Hoeven noted that OPEC’s production policies are designed to “exert their historical dominance over oil markets and energy prices” and harm U.S. businesses. That, he said, is why Americans need smart energy policies in defense.
“Americans have seen what it means to depend on OPEC for their energy needs, and they don’t want to go back to that era of embargoes and high prices at the pump, as Europe faces with Russia and OPEC today,” he explained.
Of course, Hoeven is also aware that energy isn’t the only sector where foreign subsidies and market manipulation puts Americans at a competitive disadvantage.
“Americans can compete with anyone, anywhere and anytime, but we need to empower them to do so,” he explained. “We need to help industries across the board – our farmers, ranchers, and small business, the backbone of our country – to grow and create the good jobs of the future.”
Take for example, Brazil, which is also known as the OPEC of sugar. Brazil used decades of subsidization, currency devaluations, and more than $2.5 billion a year in government handouts to gain a stranglehold on the global sugar market.
Today, it controls about half of global sugar exports, which gives Brazil unparalleled price-setting power. By comparison, Saudi Arabia of the real OPEC, produces just 19% of crude oil exports.

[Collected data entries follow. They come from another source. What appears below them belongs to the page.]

Estimated by a model fitted to DFT

Pm-3m ScPt3(111) on Pm-3m SrHg(100) by ML-predicted r2SCAN+rVV10 -> ideal work of separation (W_sep) 2.53 J m-2
film of gold (111) on N-ended ditantalum nitride (11−21) by ML-predicted r2SCAN+rVV10 (remark: this method has passed no lab check, and failed one on pairs that react) -> separation work 1.52 J m-2
magnesium orthogermanate (110) [Fd-3m]/calcium zirconate (001) [Pnma] by ML-predicted r2SCAN+rVV10 -> ideal work of separation (W_sep) 2.87 J m-2
P-3m1 SiTe2(01-11) on P42/mnm MoO2(101) by ML-predicted r2SCAN+rVV10 -> ideal work of separation (W_sep) 1.14 J m-2
lithium chloride (100) [Fm-3m]/calcium stannate (010) [Pnma] by ML-predicted r2SCAN+rVV10 -> ideal work of separation (W_sep) 0.71 J m-2
Pm-3m HoRh(110) on Pa-3 PdSb2(110) by ML-predicted r2SCAN+rVV10 -> ideal work of separation (W_sep) 2.46 J m-2
R-3m RbTmS2(10-11) on C2/m As2Te3(001) by ML-predicted r2SCAN+rVV10 -> ideal work of separation (W_sep) 0.49 J m-2
film of cadmium (0001) on tungsten trioxide (001) by ML-predicted r2SCAN+rVV10 (remark: this method failed a lab check: a work of adhesion's change between two substrates) -> separation work 0.6 J m-2
silver thiophosphate (010) [Pmn2_1]/samarium oxysulfide (0001) [P-3m1] by ML-predicted r2SCAN+rVV10 -> ideal work of separation (W_sep) 0.59 J m-2
molybdenum disulfide (0001) [R3m]/cadmium sulfide (111)B [F-43m] by ML-predicted r2SCAN+rVV10 -> ideal work of separation (W_sep) 0.35 J m-2
P63mc ZnS(10-10) on Pm-3m CsPbCl3(100) by ML-predicted r2SCAN+rVV10 -> ideal work of separation (W_sep) 0.52 J m-2
gallium arsenate (01-12) [P3_121]/gallium fluoride (10-14) [R-3c] by ML-predicted r2SCAN+rVV10 -> ideal work of separation (W_sep) 1.16 J m-2
palladium ditelluride (0001) [P-3m1]/rubidium hexachloroplatinate (111) [Fm-3m] by ML-predicted r2SCAN+rVV10 (remark: this method failed a lab check: work of separation) -> ideal work of separation (W_sep) 0.29 J m-2
tin (100) [I4_1/amd]/palladium monogermanide (011) [Pnma] by ML-predicted r2SCAN+rVV10 -> ideal work of separation (W_sep) 1.34 J m-2
film of titanium (0001) on Al2SiO5 (001) by ML-predicted r2SCAN+rVV10 (remark: this method failed a lab check: a work of adhesion's change between two substrates) -> separation work 2.17 J m-2
Sr3P4 (100) [Fdd2]/cadmium cyanamide (01-12) [R-3m] by ML-predicted r2SCAN+rVV10 -> ideal work of separation (W_sep) 0.74 J m-2
Fm-3m Pd(100) on P-3m1 SrZn2P2(10-11) by ML-predicted r2SCAN+rVV10 (remark: this method failed a lab check: work of separation) -> ideal work of separation (W_sep) 2.24 J m-2
MgCu2 (111) [Fd-3m]/tantalum pentoxide (100) [C2/c] by ML-predicted r2SCAN+rVV10 (remark: this method failed a lab check: work of separation) -> ideal work of separation (W_sep) 1.32 J m-2
SrTl (111) [Pm-3m]/aluminum fluoride (0001) [R-3c] by ML-predicted r2SCAN+rVV10 (remark: this method failed a lab check: work of separation) -> ideal work of separation (W_sep) 1.56 J m-2
C2/c ZrMo2O8(20-1) on Fm-3m Mg2Ge(111) by ML-predicted r2SCAN+rVV10 -> ideal work of separation (W_sep) 1.14 J m-2
Ni2In3 (0001) [P-3m1]/Cu3Al (100) [Pmmn] by ML-predicted r2SCAN+rVV10 -> ideal work of separation (W_sep) 2.13 J m-2
P63/mmc Zr3Al3C5(0001) on R-3 CaPdF6(01-12) by ML-predicted r2SCAN+rVV10 (remark: this method failed a lab check: work of separation) -> ideal work of separation (W_sep) 5.44 J m-2
Ta5N6 (0001) [P6_3/mcm]/Co2MnSi (111) [Fm-3m] by ML-predicted r2SCAN+rVV10 -> ideal work of separation (W_sep) 3.11 J m-2
film of CuZn (110) on Ti-ended pentatitanium trisilicide (10−11) by ML-predicted r2SCAN+rVV10 (remark: this method has passed no lab check, and failed one on pairs that react) -> separation work 3.08 J m-2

Unfortunately, Brazil’s market dominance has also given rise to subsidies in other countries seeking market share. And those additional subsidies – in places like India and Thailand, which are the world’s second and third biggest sugar producers and exporters – are only further depressing global prices. As a result, today’s prices don’t even cover half the cost of producing sugar.
Ultimately, something must be done to bring about a free global sugar market where the most efficient producers are rewarded instead of the most coddled. That means reining in sugar’s OPEC, fighting foreign subsidies and predatory trade practices, and ensuring that U.S. policy is not unilaterally disarmed.
And that means we need more and more leaders like Sen. Hoeven who are unafraid to call out international cheaters and advocate for America.
Bottom line: Our country cannot depend on an OPEC for its food anymore than it can depend on OPEC for its energy.